The full extent of the damage from this past week's deep freeze is not yet known. I have heard reports from many sources and none of them are good. Nine days ago I was catching tarpon on soft plastic swim baits in the Cape Coral canals, now it's hard to believe that a week later those same fish may be dead. People have been sending me backyard snapshots of piles of dead snook to shots of tarpon floating together like so many logs. Even tough as nails catfish were affected and I saw several spinning, disoriented, and dying.
Today (Thursday) I walked along canals in Punta Gorda and observed the bottom littered with dead and dying fish then spent the afternoon boating in Matlacha Pass and found more of the same. Our snook and resident tarpon population has really taken a hit and I would not be surprised to see a snook season closure for a year or two, a closure that I think most would support.
The effects on juvenile fish, bait fish, invertebrates, and marine plant life, has yet to be tallied. The old saying that Mother Nature can be a cruel mistress is true, as the millions in poverty stricken Haiti can attest to as well. The upside is the sun is shining and the waters will slowly warm and fishing will resume, minus thousands of our finny friends.

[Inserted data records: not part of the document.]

Computed values

[r2SCAN+rVV10] MgCrO4·5H2O in P-1, triclinic: DOS effective mass md* of the conduction band = 14 m₀, effective density of states at the conduction band edge at 300 K = 1.3e+21 cm^-3, energy separation to the next conduction band = 0.01 eV, mh* = 25 m₀, m*_DOS,h = 12 m₀, effective density of states in the valence band at 300 K = 1.1e+21 cm^-3
[r2SCAN] Ba3Mg4Ge4 in Immm, orthorhombic: resistivity × MFP, worst axis = 996 ×10⁻¹⁶ Ω m²
[r2SCAN] Cu3As (copper(I) arsenide) in Pm-3m, cubic: average volume of copper atoms by Bader partitioning = 11.4 Å^3, average volume of arsenic atoms by Bader partitioning = 16.7 Å^3
[r2SCAN+rVV10] Cs4KCuSb2 in R-3m, rhombohedral, recoil-free γ-ray resonance absorption by antimony-121: antimony isomer shift referenced to InSb = 0.93 mm/s, Sb Mössbauer quadrupole coupling constant e²qQ = 0.00 mm/s
[r2SCAN] Li5ThO5 in C2/m, monoclinic: N_6d(EF) of Th in states/(eV·Th atom) = 0.011, N_5f(EF) of Th in states/(eV·Th atom) = 0.20, N_2p(EF) of O in states/(eV·O atom) = 0.44
[r2SCAN] LaZn3P3 in P63/m, hexagonal: in-plane (ab) electron effective mass = 0.49 m₀, effective electron mass in the c direction = 0.41 m₀
[r2SCAN] TiPt6Ga in P4/mmm, tetragonal: N(EF) including spin-orbit coupling = 0.47 per eV per atom
[r2SCAN] CsB7O10(OH)2 in C2/c, monoclinic: bulk modulus divided by modulus of rigidity = 2.31, longitudinal sound velocity vL = 4.70 km s⁻¹, transverse sound velocity = 2.46 km s⁻¹, average elastic wave velocity vm = 2.76 km s⁻¹, TD = 361 K, minimum lattice thermal conductivity = 1.0 W m-1 K-1
[r2SCAN] CuNiCo4S8 in F-43m: average volume per atom = 14.8 Å³ per atom
[r2SCAN] Ba3V2O3S4 in P63, hexagonal: spontaneous magnetization = 0.087 T
[r2SCAN+rVV10] CaLaSe2 in I41/amd, tetragonal: resistivity × MFP, worst axis = 31.4 ×10⁻¹⁶ Ω m²
[r2SCAN] Sb2P5O16 in Pc: net magnetization = 0.04 Bohr magnetons per atom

Even though the snook population has taken a huge hit, hopefully the trout and redfish population fared better and trout fishing should come on strong as it's been the past season. In Punta Gorda I did see lots of dead sheepshead which are a more cold temperature tolerant species, which further illustrates how really cold these waters got. On Thursdays Matlacha boat ride, I did find some dead sheepies but observed hundreds of them in seemingly good condition. Being in the tropical fish business for fifteen years I also know that delayed mortality will also be a factor and fish will continue to die in the coming weeks from the thermal stress they just endured even as the waters continue to warm. I also understand that the tropical fish industry in Florida was heavily damaged as well as the fruit growers.
January is a traditionally good month for catching trout, cobia, tripletail, sheepshead, and skinny water redfish. Look for trout on three to six foot grass flats on sunny afternoons. Trout can be caught with a variety of methods but it's hard to beat a popping cork and a live shrimp as you wind drift the flats. The Berkeley GULP shrimp is a great substitute for a live one. If you find a concentration of trout quietly anchor and try a variety of jigs, small plugs, top waters and flies. I like white or yellow flies with a flashy strip of Mylar.
For tripletail, run the crab trap buoys and spot them floating on or near the surface around the buoy. Quietly drift back and free line a choice shrimp to the fish and be prepared to get the fish away from the buoy line. These odd looking fish come in all sizes and may be the tastiest fish in our waters as well as hard fighters.
While looking for tripletail keep an eye peeled for cobia in the same areas and be ready to throw a colorful jig, plastic worm or eel, a jumbo shrimp, or pinfish if you have them. Cobia fight very hard and taste mighty good.
For sheepies, go to docks, bridges, pilings, channels and fish bits of shrimp, fiddler crabs, and clams on a two foot piece of fluorocarbon leader with a small #1 hook. Use just enough weight to get the bait down. Hard to clean, tasty on the table.
Use stealth when hunting reds. Long casts with gold spoons on the flats and oyster bars along with shrimp tipped jigs crawled on bottom in the channels.